Of the Subscribers expected to receive the tracer token, which, if any, have not received it?

Replication Monitor displays performance quality values for transactional replication and merge replication in the Current Average Performance and Current Worst Performance columns for publications and the Performance column for subscriptions. The values are:
Excellent
Good
Fair
Poor
Critical (transactional replication only)

Sunday, September 23, 2012

Transactional Replication - Deep dive

Transactional Replication is most widely used form of SQL Server replication. It’s more full featured than snapshot replication but much easier to set up and manage than merge replication. There is common belief that merge replication is only replication type that supports bidirectional data replication.
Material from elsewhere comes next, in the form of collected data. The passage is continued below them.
Formula & Space group & Case & Method & Result \\
\hline
Au3AlO6 & C2/c & at 300 K & ML-DFT-r2SCAN & tunnelling percent of conductivity 1.9 \\
monoclinic C₁₆H₁₇NO₄SZn & P2₁, monoclinic & - & ML-r²SCAN+rVV10 shifted to the HSE06 gap & direct absorption at 589 nm 0.0 per μm \\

Surrogate-model predictions.

When O64SbSr24V15 (R3m, No. 160) is calculated with ML-HSE06, the predicted band gap is 5.3 eV.
When Zn4Cu2H4C4IN5 (C2/c, No. 15) is calculated with ML-HSE06, the predicted band gap is 3.5 eV.
When I5Ni10S12Se8 (C2, No. 5) is calculated with ML-HSE06, the predicted band gap is 0.1 eV.
When scandium sesquitelluride (Sc2Te3) (P-1, No. 2) is calculated with ML-HSE06, the predicted band gap is 0.8 eV.
We ran ML-HSE06 on SnSi4Te4Se (R3m) and found that its predicted band gap is 0.4 eV.
We ran ML-HSE06 on BaCr2O10Sr3 (C2, No. 5) and found that its predicted band gap is 2.6 eV.
When AgKNO4Rb (P-1, No. 2) is calculated with ML-HSE06, the predicted band gap is 2.3 eV.
We ran ML-HSE06 on ScGaTe3 (Pnma) and found that its predicted band gap is 1.3 eV.
When La2O9Sn2SrZn (P21/c, No. 14) is calculated with ML-HSE06, the predicted band gap is 4.3 eV.
We ran ML-HSE06 on Ca2ClF4H4P (Pnma, No. 62) and found that its predicted band gap is 7.2 eV.
We ran ML-HSE06 on Cs2CdU3S8 (R3m) and found that its predicted band gap is 2.1 eV.
We ran ML-HSE06 on GaPt (Cmm2, No. 35) and found that its predicted band gap is 0.0 eV.
When Ge3MnSnTe5 (Cc, No. 9) is calculated with ML-HSE06, the predicted band gap is 0.8 eV.
We ran ML-HSE06 on Cu5Ni2Sb3Sn5 (Pmn21, No. 31) and found that its predicted band gap is 0.0 eV.
When Bi2K3O6Sc (P21, No. 4) is calculated with ML-HSE06, the predicted band gap is 3.7 eV.
We ran ML-HSE06 on BaHSbZn (P4/nmm, No. 129) and found that its predicted band gap is 0.3 eV.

Approximate values from a learned model (not first-principles results)

* TmOF (F-43m), (211) surface: ML-DFT (r2SCAN) specific surface energy 1.4 J/m2
* 312 MAX phase Ti3GeC2, (0001) slab: ML-DFT (r2SCAN) specific surface energy 2.5 J/m2
* Sr2SiO4 (I4/mmm), (100) surface: ML-r²SCAN+U specific surface energy 1.0 J/m2
* Nd5CsSe8 (I-4), (110) slab: ML-r²SCAN+rVV10 specific surface energy 0.7 J/m2
* CaYSbO (P4/nmm), (102) surface: ML-DFT (r2SCAN) specific surface energy 0.7 J/m2
* Ga2Co8GdCe (Immm), (100) slab: ML-DFT (r2SCAN) specific surface energy 1.7 J/m2
* BiSr3 (P42/n), (110) slab: ML-DFT (r2SCAN) specific surface energy 0.5 J/m2
* SbAsSe3 (P21/m), (10-1) surface: ML-r²SCAN+rVV10 specific surface energy 0.2 J/m2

Estimates, from a fitted model

# ML-estimated Young's modulus [GPa]; ML-estimated bulk modulus [GPa]; ML-estimated Debye temperature Θ_D [K]; ML-estimated volume per atom [Å³]
Tb4FeSi9.6Ge2.4: 164 104 430 17.83
InAlTi3N: 215 150 480 14.83
Ir2Zn18Ca5Ta21: 178 142 290 17.57
MgN: 189 106 710 11.30
Ba0.92Ni4Sb3.54Sn8.46: 104 82 260 22.7
Ti3PtC: 237 197 430 13.97
NdB6C3: 304 182 770 9.10
Al4Er5: 100 70 260 23.8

ML-r2SCAN+rVV10 shifted to the HSE06 gap predicts that C₁₄H₁₄Bi₂ [P2₁] has a refractive index extrapolated to infinite wavelength of 2.04.
ML-r2SCAN+U+rVV10 shifted to the HSE06 gap gives InK₂Sb₆V [P-1] a refractive index extrapolated to infinite wavelength of 3.71.
ML-r2SCAN+rVV10 shifted to the HSE06 gap gives F₆H₁₂N₆Se₂Ti [P-1] a refractive index extrapolated to infinite wavelength of 1.69.
ML-r2SCAN+rVV10 shifted to the HSE06 gap predicts that Ba₂InLa₂Se₈Y [P1] has a refractive index extrapolated to infinite wavelength of 2.55.
ML-r2SCAN shifted to the HSE06 gap predicts that Ba3Al6Zn3SeS14 [Cc] has a refractive index extrapolated to infinite wavelength of 2.15.
ML-r2SCAN shifted to the HSE06 gap predicts that CsK2LiPb4 [Cmcm] has a refractive index extrapolated to infinite wavelength of 3.69.
ML-r2SCAN+rVV10 shifted to the HSE06 gap gives Cl₄Ga₄GdI₅Rb [P-6] a refractive index extrapolated to infinite wavelength of 2.14.
ML-r2SCAN shifted to the HSE06 gap gives Ca₂GaIrO₆ [C2/m] a refractive index extrapolated to infinite wavelength of 2.67.
ML-r2SCAN+U shifted to the HSE06 gap gives MgAl2MnO6 [P1] a refractive index extrapolated to infinite wavelength of 2.02.
ML-r2SCAN+rVV10 shifted to the HSE06 gap gives C₂Cl₄F₆OSe [P2₁/c] a refractive index extrapolated to infinite wavelength of 1.65.
ML-r2SCAN shifted to the HSE06 gap + SOC predicts that Pb₄Se₅Sr [Immm] has a refractive index extrapolated to infinite wavelength of 3.92.
ML-r2SCAN+rVV10 shifted to the HSE06 gap predicts that AlInLi₂Te₄ [I-4] has a refractive index extrapolated to infinite wavelength of 2.49.
ML-r2SCAN+U shifted to the HSE06 gap gives Ba₂F₁₄Fe₂MgNi [C2/c] a refractive index extrapolated to infinite wavelength of 1.542.
ML-r2SCAN+rVV10 shifted to the HSE06 gap gives LaRb2Cu3As2 [Pn-3m] a refractive index extrapolated to infinite wavelength of 2.99.
ML-r2SCAN+rVV10 shifted to the HSE06 gap predicts that Na9CoSi6O18 [R-3] has a refractive index extrapolated to infinite wavelength of 1.60.
ML-r2SCAN shifted to the HSE06 gap gives NdO₄Os [Pna2₁] a refractive index extrapolated to infinite wavelength of 2.70.
ML-r2SCAN+rVV10 shifted to the HSE06 gap predicts that AgGaSe₂ [I-42d] has a refractive index extrapolated to infinite wavelength of 2.70.
ML-r2SCAN shifted to the HSE06 gap + SOC predicts that Cl₆ErGeIn [P-31c] has a refractive index extrapolated to infinite wavelength of 1.95.
ML-r2SCAN+rVV10 shifted to the HSE06 gap predicts that C12H11N3OS [P-1] has a refractive index extrapolated to infinite wavelength of 1.85.
ML-r2SCAN+rVV10 shifted to the HSE06 gap gives TlEuPS4 [P21/m] a refractive index extrapolated to infinite wavelength of 2.32.
ML-r2SCAN+rVV10 shifted to the HSE06 gap gives SnBrF [Pnma] a refractive index extrapolated to infinite wavelength of 2.16.
ML-r2SCAN shifted to the HSE06 gap gives F₁₂HfSr₂Zr [R-3] a refractive index extrapolated to infinite wavelength of 1.499.
ML-r2SCAN shifted to the HSE06 gap predicts that Al₂CN₂Si [Cmc2₁] has a refractive index extrapolated to infinite wavelength of 2.17.
ML-r2SCAN shifted to the HSE06 gap gives F₁₈Mn₄Na₈OS₂ [P-1] a refractive index extrapolated to infinite wavelength of 1.545.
Predictions of a model fitted to DFT for materials that may not exist (not calculations)

| Formula | Symmetry | System | Functional | Remark | Result |
|---|---|---|---|---|---|
| (110)-oriented zircon-type LuAsO<sub>4</sub> surface | - | from the bulk band edges | ML-DFT-r2SCAN | - | VBM depth below vacuum 8.6 eV |
| HfSe<sub>2</sub> monolayer contacted by Mo(110) | - | - | ML-r²SCAN+rVV10 with HSE06 band edges | this method failed a lab check | n-SBH 0.2 eV |
| CoRe3S4O16 | P212121 | - | ML-r²SCAN+rVV10 | without LO-TO splitting | highest phonon wavenumber at q = 0 (without LO–TO splitting) 1242 cm^-1 |
| Fr<sub>2</sub>S<sub>2</sub>O<sub>7</sub> | P-1 | - | ML-G0W0 with spin-orbit coupling | - | predicted energy band gap 8.7 eV |
| ordered BaLiMg<sub>0.875</sub>Hg<sub>0.125</sub>InSe<sub>4</sub> | C2/c | - | ML-r²SCAN+rVV10 | - | shear modulus G 18 GPa |
| Li<sub>4</sub>RhSbO<sub>6</sub> | C2 | lithium vacancy diffusion, ion charge: 2, path: the easiest | ML-HSE06 on a learned potential's paths | - | diffusion energy barrier 0.5 eV |
| amorphous Sr0.8Mg0.2O1 on 4H-SiC | - | - | ML-r²SCAN with hybrid band edges | a learned potential made the glass; this method failed a lab check | electron barrier height -0.5 eV |
| Sr<sub>4</sub>Sc<sub>2</sub>Ti<sub>3</sub>Ni<sub>5</sub>As<sub>9</sub> | Cc | - | ML-DFT-r2SCAN | - | predicted energy band gap 0.0 eV |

compound  space group  case  functional  surface energy [J/m²]
BeSrCl4(001) surface  Pnma, orthorhombic  -  ML-r²SCAN  0.18
Ti2Si(010) surface  Cmcm, orthorhombic  -  ML-r²SCAN  1.97
FeLa2B10(010) surface  Pbam, orthorhombic  -  ML-r²SCAN  2.54
La3Mg4S14(31-3) surface  C2/c, monoclinic  -  ML-r2SCAN+rVV10  0.61
GaHf2O4  Imm2  (211) surface  ML-r²SCAN  0.96
MgSrSbF(100) surface  P4/nmm, tetragonal  -  ML-r²SCAN  0.69
VZr2Si(111) surface  P42/n, tetragonal  -  ML-r²SCAN  2.00
Sn4Pa2O9(100) surface  P1, triclinic  -  ML-r²SCAN  0.27
GaAlSrH(102) surface  P4/nmm, tetragonal  -  ML-r²SCAN  0.68
Rh2MgY2(010) surface  C2/c, monoclinic  -  ML-r²SCAN  1.24
Lu4Si6P3N17(010) surface  Cm, monoclinic  -  ML-r²SCAN  2.17
NiSnI4  C2/m  (100) surface  ML-r2SCAN+rVV10  0.15
NbTb2(110) surface  I4/mmm, tetragonal  -  ML-r²SCAN  1.06
Rh2YGe(10-10) surface  P63/mmc, hexagonal  -  ML-r2SCAN+rVV10  1.97
In2Si(001) surface  I4/mcm, tetragonal  -  ML-r²SCAN  0.47
ZnInNOF6  Pnma  (011) surface  ML-r²SCAN  0.38
Ge9ON7(0001) surface  P3m1, trigonal  -  ML-r²SCAN  0.10
BaPt2GeSb  P21/m  (101) surface  ML-r²SCAN  0.74
CsNO3  R3m  (11-20) surface  ML-r²SCAN  0.14
NaBH3(101) surface  P21/c, monoclinic  -  ML-r2SCAN+rVV10  0.29
C8H7IO2Ru(01-1) surface  P-1, triclinic  -  ML-r2SCAN+rVV10  0.09
Tl2PuCeTe2S2(010) surface  Cm, monoclinic  -  ML-r2SCAN+rVV10  0.57
Pt3AgSi6  I4/mmm  (211) surface  ML-r²SCAN  0.92
In4ZnSr5(112) surface  P4/mmm, tetragonal  -  ML-GGA-PBEsol  0.63
Ti30YC31(10-17) surface  R-3, rhombohedral  -  ML-r²SCAN  1.96
Zn4Se3S  R3m  (0001) surface  ML-r2SCAN+rVV10  0.68
InAl12Ba3SbS21(100) surface  P213, cubic  -  ML-r²SCAN  0.53
Nb2Sr2O5(112) surface  P4/mmm, tetragonal  -  ML-r²SCAN  1.07
Cr3Pd2  C2/m  (100) surface  ML-r²SCAN  1.86
SnZrS3(102) surface  Pnma, orthorhombic  -  ML-r²SCAN  0.20
In2SrP2(10-12) surface  P63/mmc, hexagonal  -  ML-r2SCAN+rVV10  0.97
Nb2KRb3Cs2O8(11-20) surface  R3, rhombohedral  -  ML-r²SCAN  0.28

{"formula": "NaTaO3/SrGe0.25Ti0.75O3 interface, (001) orientation, at the in-plane lattice constant of SrSnO3", "xc": "an ML model of a dielectric-dependent hybrid + spin-orbit coupling", "remark": "this method failed a lab check", "barrier height for holes going from NaTaO3 to SrTi0.75Ge0.25O3 [eV]": -0.33}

Crystal  Space group  Case  Functional  Remark  Result
Mg3Pd7Si4  C2/m  -  ML-r2SCAN  -  colour CIELAB (L*) 80.6
Ba4Co6Ni6Ir4Pd  Pmmn  -  ML-r2SCAN  -  formation energy with spin-orbit coupling -0.05 eV/atom
CaZnSe2  P-4m2  In on Ca's site  ML-DD-RSH-CAM  further charges may be stable  transition level below conduction band (+1/0) 0.75 eV
MnGa2Ge  P4_2/mnm  -  ML-r2SCAN  -  resistivity times mean free path along best axis 30.2 ×10⁻¹⁶ Ω m²
Ag2BaSnS4(001) on top of CdZnTe2(001) [zincblende (100)], fit 2  -  -  ML-r²SCAN+rVV10 with HSE06 band edges  -  conduction offset (film less substrate) -0.32 eV
Ac3O4Br  P4/mmm  -  ML-r²SCAN+SOC  -  r2SCAN gap with the coupling 3.25 eV
Ti3Ta4Ag19Te2  P-4m2  -  ML-r2SCAN  -  cohesive energy 3.70 eV/atom
Sc3Ti3In3RePt2  P3m1  -  ML-r2SCAN  -  volume 18.8 Å³/atom
MgMnPt4  P-6m2  -  ML-r2SCAN  -  highest plasma frequency 5.50 eV
Y3NbB7  Cmcm  -  ML-r2SCAN  -  Debye temperature 728 K
Sr4Mg3NiSb3O17  P2_1  -  ML-r²SCAN+U  -  largest atomic moment 1.17 μB
Ag2MoO3(SeO3)  Pnma  -  ML-r²SCAN shifted to the HSE06 gap  -  predicted onset above band gap 0.080 eV
SmCo2Y3  Cmcm  -  ML-r2SCAN  4f moments left out  largest spin moment within a sphere 1.36 μB
Li(110) coating on rutile-type RuO2(110)  -  -  ML-r²SCAN+rVV10  -  spacing 0.88 Å
B2InTaO7  I4/mmm  -  ML-r²SCAN shifted to the HSE06 gap+SOC  -  refractive index at 589 nm 1.99
sodium lanthanum oxide  Fd-3m  -  ML-r2SCAN  -  predicted least direct gap 4.35 eV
Hg2SbTeAs2Se5 (#186) was studied in ML-r2SCAN+rVV10, where its ε′(633 nm) equals 17.8. ScMgZrGe (#99) was studied in ML-r²SCAN, where its ε′(633 nm) equals 2.1. Ba2Ag3Rh4Al (#115) was studied in ML-r²SCAN, where its ε′(633 nm) equals -2.9. K4IrH6 (R-3c) was studied in ML-r2SCAN+rVV10, where its ε′(633 nm) equals 1.2. Bi3Mn2N6 (I4/mmm) was studied in ML-r²SCAN, where its ε′(633 nm) equals 6.0. Within ML-r²SCAN, Ba3Sr2Ca4La2 (#156) is found to have an ε′(633 nm) of -7.2. Within ML-r²SCAN, Hf6Mg23As (#225) is found to have an ε′(633 nm) of -10.5. Ca5PtSi2 (I4/mcm) was studied in ML-r²SCAN, where its ε′(633 nm) equals 4.7. Within ML-r²SCAN, Ir2RuIn (#123) is found to have an ε′(633 nm) of -10.4. LaRhGa2 (#65) was studied in ML-r²SCAN, where its ε′(633 nm) equals -2.8. Cs2La2S3 (#187) was studied in ML-r2SCAN+rVV10, where its ε′(633 nm) equals 1.2. Within ML-r2SCAN+rVV10, Ca4AgSb (#63) is found to have an ε′(633 nm) of -0.6. Within ML-r²SCAN, Zr2NiZn (#123) is found to have an ε′(633 nm) of 0.5. Within ML-r²SCAN, ScNbRu2 (#123) is found to have an ε′(633 nm) of 13.4. Mg2Ir2Si (C2/c) was studied in ML-r²SCAN, where its ε′(633 nm) equals 4.7. Within ML-r²SCAN, Ni2GeS (#38) is found to have an ε′(633 nm) of 0.7. Within ML-r²SCAN, La2Ag2Ge2Pd5 (#25) is found to have an ε′(633 nm) of -2.2. Within ML-r²SCAN, SrLa2GeN (P4/mmm) is found to have an ε′(633 nm) of 6.5. CaMgAl22Co8 (#10) was studied in ML-r²SCAN, where its ε′(633 nm) equals 8.0. Mg4Cu5In (#123) was studied in ML-r²SCAN, where its ε′(633 nm) equals -18.3. Within ML-r²SCAN, TaNb3Mo56W4 (#35) is found to have an ε′(633 nm) of 1.1. Within ML-r²SCAN, Sc6PtAg5 (#65) is found to have an ε′(633 nm) of -3.1. Within ML-r²SCAN, CrRh3Zn2 (P4/mmm) is found to have an ε′(633 nm) of -3.5. Ga2Sb2Te5 (#12) was studied in ML-r²SCAN, where its ε′(633 nm) equals 8.6. Within ML-r²SCAN, CaAu8Zn4 (I4/mmm) is found to have an ε′(633 nm) of -19.9. La4Pd3N (R-3m) was studied in ML-r²SCAN, where its ε′(633 nm) equals 4.8. Within ML-r²SCAN, Ca2HfRh4Ge3 (P-4m2) is found to have an ε′(633 nm) of 1.5. Zr3ZnPd2 (#71) was studied in ML-r²SCAN, where its ε′(633 nm) equals -5.2. Within ML-r²SCAN, Ti6Nb5Ni2Mo6Pt12 (#139) is found to have an ε′(633 nm) of 2.3. Within ML-r2SCAN+rVV10, YbO (#225) is found to have an ε′(633 nm) of -0.2. Sr3ZrSn4Au2 (C2/m) was studied in ML-r²SCAN, where its ε′(633 nm) equals 3.8. Within ML-r²SCAN, Mn (#225) is found to have an ε′(633 nm) of 1.2.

A fitted model's guesses for possibly hypothetical materials (not simulated directly):

crystal	space group	case	theory	remark	result
Ccce AuSn4(010) deposited on R-3m CsICl2(11-20)	-	-	ML-r2SCAN+rVV10	this method failed a lab check	work of separation 0.35 J/m2
TiV3O8	Cc	-	ML-r2SCAN+U and HSE06	-	static εr 20.0
BPt	Cmcm	-	ML-DFT-PBEsol	-	electrical resistivity at 300 K 13.7 μΩ-cm
InAs	F-43m	substitutional Mn impurity at the In site	ML-r2SCAN+rVV10 with HSE06 band edges	further charges may be stable	(−/0) acceptor level above the valence band 0.18 eV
formula, space group, functional, birefringence (λ = 589 nm)
hexagonal LaAt2F, P63/mmc, ML-r2SCAN shifted to the HSE06 gap+SOC, 0.07
TlCaHfF7, Cmcm, ML-r2SCAN shifted to the HSE06 gap, 0.011
monoclinic Sr2SnGeS4, Cm, ML-r2SCAN shifted to the HSE06 gap, 0.6
HfMnV4Co2O16, R3, ML-r2SCAN+U shifted to the HSE06 gap, 0.05
orthorhombic AlSnF5, Immm, ML-r2SCAN shifted to the HSE06 gap, 0.04
KLiCe3V8O27, Cmcm, ML-r2SCAN shifted to the HSE06 gap, 0.06
triclinic P13H17ClO4, P-1, ML-r2SCAN+rVV10 shifted to the HSE06 gap, 0.12
tetragonal MgGa2GeN4, I-42m, ML-r2SCAN shifted to the HSE06 gap, 0.015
{"compound": "ZnAu4Ca", "space_group": "Cmcm", "method": "ML-r2SCAN", "first (lowest) plasmon energy [eV]": 9.6}
{"compound": "AgCu11Fe4Zn2Ba8", "space_group": "P4mm", "method": "ML-r2SCAN", "first (lowest) plasmon energy [eV]": 9.0}
{"compound": "In4Ni2ScSr", "space_group": "Amm2", "method": "ML-r2SCAN", "first (lowest) plasmon energy [eV]": 12.1}
{"compound": "Al3Se", "space_group": "Imma", "method": "ML-r2SCAN+rVV10", "first (lowest) plasmon energy [eV]": 16.3}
Ga₂GeTe (space group C2/c), (110)-oriented surface | ML-r2SCAN | surface energy γ: 0.56 J/m2
As₂GeO₈Sr (space group P4/mmm) | ML-r2SCAN | static relative permittivity: 11.3
Zn(0001)/WO₃(1̄01) (monoclinic tungsten trioxide type) | ML-r2SCAN+rVV10 with HSE06 band edges | electron barrier height: 0.11 eV
AlCuSe₄Sn (space group I4̄), Va_Se⁰ defect, selenium-rich environment | ML-r2SCAN+rVV10 | formation energy E_f: 2.02 eV
amorphous Si52Nb36Hf12 oxide | ML-r2SCAN (remark: a learned potential made the glass) | static dielectric constant: 8.7
Fm-3m Rb2TeCl6(111) on P-3m1 AgScSe2(10-12) | ML-r2SCAN+rVV10 (remark: this method failed a lab check) | work of separation per unit area: 0.37 J/m2
In₀.₅₆₂₅Al₀.₁₈₇₅Ga₀.₂₅As₀.₈₁₂₅P₀.₁₈₇₅/AlAs on In₀.₃₇₅Ga₀.₆₂₅As(001) | ML-HSE06 with spin–orbit coupling (remark: this method failed a lab check) | ΔE_c (AlAs relative to In₀.₅₆₂₅Al₀.₁₈₇₅Ga₀.₂₅As₀.₈₁₂₅P₀.₁₈₇₅): 0.34 eV
Y4Si3Ni8Sn3Pt2 (space group P2) | ML-r2SCAN | formation energy from the elements: -0.71 eV per atom
LaZr3N4 (space group P63/mmc) | ML-HSE06 | predicted band-gap energy: 0.00 eV
AlHfScZr (space group Pmmm), (001)-oriented surface | ML-r2SCAN | surface energy γ: 1.69 J/m2
CaO₆PbSc₂ (space group Pmc2₁) | ML-r2SCAN | formation energy from the elements: -2.89 eV per atom
amorphous Al48Zr30La22 oxynitride with 49% N | ML-r2SCAN+rVV10 (remark: a learned potential made the glass) | ΔE_f: -2.46 eV per atom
Properties predicted by machine learning for possibly hypothetical materials.

ML-r2SCAN+rVV10 run on Sm(0001) grown on CaO(100) (remark: this method failed a lab check) finished: work of separation = 0.93 J/m²
ML-r2SCAN+rVV10 run on Pn-3m SiC2N4(100) on I-42d ZnGeAs2(101) (remark: this method failed a lab check) finished: work of separation = 0.89 J/m²
ML-r2SCAN+rVV10 run on amorphous Si86Ir14 oxynitride with 25% N (remark: a learned potential made the glass) finished: density = 3.22 g/cm³
ML-r²SCAN run on Ir (iridium) in Fm3̄m, dilute Al impurity finished: heat of solution from its element = -1.69 eV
Crystal; Symmetry; Case; Theory; Remark; Result
Ba2Bi2O5 (barium bismuth oxide); #14; Sm_Ba, defect formation energy minimized over growth conditions; ML-r2SCAN with HSE06 band edges; further charges may be stable; ΔH_f (E_F = E_VBM + E_g/2) 0.04 eV
Y3In5O12 (yttrium indium oxide); #230; H_i; an ML model of the study of a defect (r2SCAN, against HSE06's band edges, with one trapped carrier's self-interaction removed); further charges may be stable; E_form (mid-gap Fermi level, growth conditions favoring the defect) -0.10 eV
indium borate; #167; Fe_In, defect formation energy minimized over growth conditions; ML-r2SCAN with HSE06 band edges; further charges may be stable; ΔH_f (E_F = E_VBM + E_g/2) 0.50 eV
potassium hexafluorogermanate; #164; O_F, defect formation energy minimized over growth conditions; ML-r2SCAN with HSE06 band edges; further charges may be stable; ΔH_f (E_F = E_VBM + E_g/2) 1.76 eV
Be31ZnC16; I-43m; interstitial H; an ML model of the study of a defect (r2SCAN, against HSE06's band edges); further charges may be stable; E_form (mid-gap Fermi level, growth conditions favoring the defect) 2.88 eV
tellurium dioxide; #19; Sb_Te, defect formation energy minimized over growth conditions; ML-r2SCAN with HSE06 band edges; further charges may be stable; ΔH_f (E_F = E_VBM + E_g/2) 0.54 eV
Ag2InBS4; I-4; Si on B's site, in the growth that favours it most; ML-r2SCAN with HSE06 band edges; further charges may be stable; ΔH_f (E_F = E_VBM + E_g/2) 0.62 eV
Al2Sn(BO3)2F2; #141; H_i, defect formation energy minimized over growth conditions; ML-r2SCAN with HSE06 band edges; further charges may be stable; ΔH_f (E_F = E_VBM + E_g/2) 1.99 eV
Te2Mg; P63mc; In on Mg's site, in the growth that favours it most; ML-r2SCAN+rVV10 with HSE06 band edges; further charges may be stable; ΔH_f (E_F = E_VBM + E_g/2) 0.47 eV
cobalt metagermanate; #11; Co_i, defect formation energy minimized over growth conditions; ML-r2SCAN+rVV10 with HSE06 band edges; further charges may be stable; ΔH_f (E_F = E_VBM + E_g/2) 1.66 eV
AGGS; #82; H_i, defect formation energy minimized over growth conditions; ML-r2SCAN with HSE06 band edges; further charges may be stable; ΔH_f (E_F = E_VBM + E_g/2) 1.37 eV
calcium metasilicate; #14; Mg_Ca, defect formation energy minimized over growth conditions; ML-r2SCAN with HSE06 band edges; further charges may be stable; ΔH_f (E_F = E_VBM + E_g/2) 0.56 eV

# Output of a DFT surrogate for possibly hypothetical materials

ML-r2SCAN+rVV10 run on Cu3Au(111)/ML HfSe2 finished: unrelaxed work of separation = 0.75 J/m²
ML-r2SCAN+rVV10 run on ZrC(100)/ML PdS2 finished: unrelaxed work of separation = 0.81 J/m²
ML-RPBE run on Co3Ga2In3CrLa (space group Cmmm), (001) slab finished: adsorption energy of Cl by RPBE = -1.81 eV
ML-r2SCAN+rVV10 run on amorphous Ir53Sc33B14 oxide (remark: a learned potential made the glass) finished: formation energy = -2.37 eV/atom
ML-r2SCAN run on Sc18In4As2P9S3 (space group R-3m) finished: resistivity at 300 K = 39.7 μΩ cm
ML-r2SCAN run on NaLiO (space group Pnma) finished: formation energy = -1.65 eV per atom
ML-r2SCAN run on ScLu2Y3P6 (space group P4/mmm) finished: shear modulus = 67 GPa
ML-r2SCAN run on Cr in Ir at 850 K finished: free energy of segregation to grain boundaries = -0.10 eV
ML-r2SCAN run on a-SiO2 with a crystalline W3TaC4 metal gate (remark: a learned potential made the glass; this method failed a lab check) finished: effective work function = 4.18 eV
ML-r2SCAN run on STh10CuP12 (space group P6_3/mmc) finished: shear modulus = 48.7 GPa
ML-HSE06 run on Cs2InGeTe4Au3 (space group P2_1), (102) slab, from the bulk band edges finished: ionization potential = 4.79 eV
ML-r2SCAN+rVV10 run on Ga4Zn3Mg10Te16O3 (space group Cm), (010) slab finished: ionization potential = 5.55 eV
ML-r2SCAN+rVV10 run on YPS4 (space group P2_1/c) finished: mean electron effective mass = 1.11 electron masses
ML-r2SCAN run on InAg5Ge2 (space group I4/mmm) finished: shear modulus = 15.2 GPa
ML-r2SCAN with HSE06 band edges run on RhSn2/AlGaN2(10-10) stack (remark: this method failed a lab check) finished: electron barrier = 2.10 eV
ML-r2SCAN run on InAg2O5 (space group C2/c) finished: predicted band gap = 0.00 eV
Within ML-r2SCAN with HSE06 band edges, the Ta$_2$B/Si (110) interface (remark: this method failed a lab check) is found to have an electron barrier height of 0.42 eV.
tetragonal Mo$_2$N (001)/tetragonal Ba$_2$OTe (001) was studied in ML-r2SCAN+rVV10 (remark: this method failed a lab check), where its W$_{sep}$ equals 0.85 J/m².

A fitted model's guesses for possibly hypothetical materials (not calculations).

Q: What does ML-r2SCAN+rVV10 with HSE06 band edges give for monolayer ZrNCl on TiN(110) (remark: this method failed a lab check)?
A: The electron barrier is -0.17 eV.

That’s not the case as both snapshot and transaction replication offer immediate and queued updating subscriptions.
SQL Server implements transactional replication via snapshot agent , log reader agent , and the distributor agent. The snapshot agent prepare the initial snapshot of a transactional publication. The log reader agent scans the T-log on the publisher and detects the changes made to the data after the snapshot has been taken and records them in the distribution database. The distribution agent reads the changes recorded in the distribution database and applies them to subscriber.
Each modification to a published table causes the Log Reader agent to write at least one row to MSrepl_commands. Unlike snapshot replication here data in MSrepl_commands is not stored in human readable form. You have to use sp_browsereplcmds.This sp returns readable version of replicated commands stored in distribution database.

The log reader agent uses the extended procedure sp_replcmds (implemented internally by SQL Server) to retrieve log records produced by DML statements in the published database's T-log. Each publisher database participating in transactional replication will have only one log reader agent regardless of howmany transactional publications it contains. Each database published using transactional replication has its own Log Reader Agent that runs on the Distributor and connects to the Publisher.

If one publication calls sp_replcmds for a db then log reader is considered for that database until it disconnects. Other publications attempting to run sp_replcmds before the first disconnects will get error stating that ' Another log reader is replicating the database'. One other reason that why only one log reader agent is permitted for each database is that scanning the log for changes can impact performance. Each time the log reader agent invokes sp_replcmds, it causes log reader code within the SQL Server process to scan the published database's transaction log for changes that need to be replicated. When it does this , the log reader agent changes the typical sequential method SQL Server uses to access the log into something more random. While the server writes new entries to the end of the T-log as changes are made to the database, the log reader agent may be reading a different section of log in order to write replication commands to MSrepl_commands and MSrepl_Transactions.This can cause resource contention for the T log and impact the performance of the server.
SQL Server maintains a global chache of article metadata known as the article cache. This cache stores metadata from sysarticles and syscolumns for the replicated article. SQL Server consults this chache when it requires metadata for a particular article.
Once the log reader agent finishes calling sp_replcmds and writing new entries to MSrepl_commands and MSrepl_Transactions, it calls sp_repldone to indicate that the specified log records have been successfully replicated. This allows SQL Server to purge log records as necessary. Log records for articles cannot be purged utill they are replicated to distributor.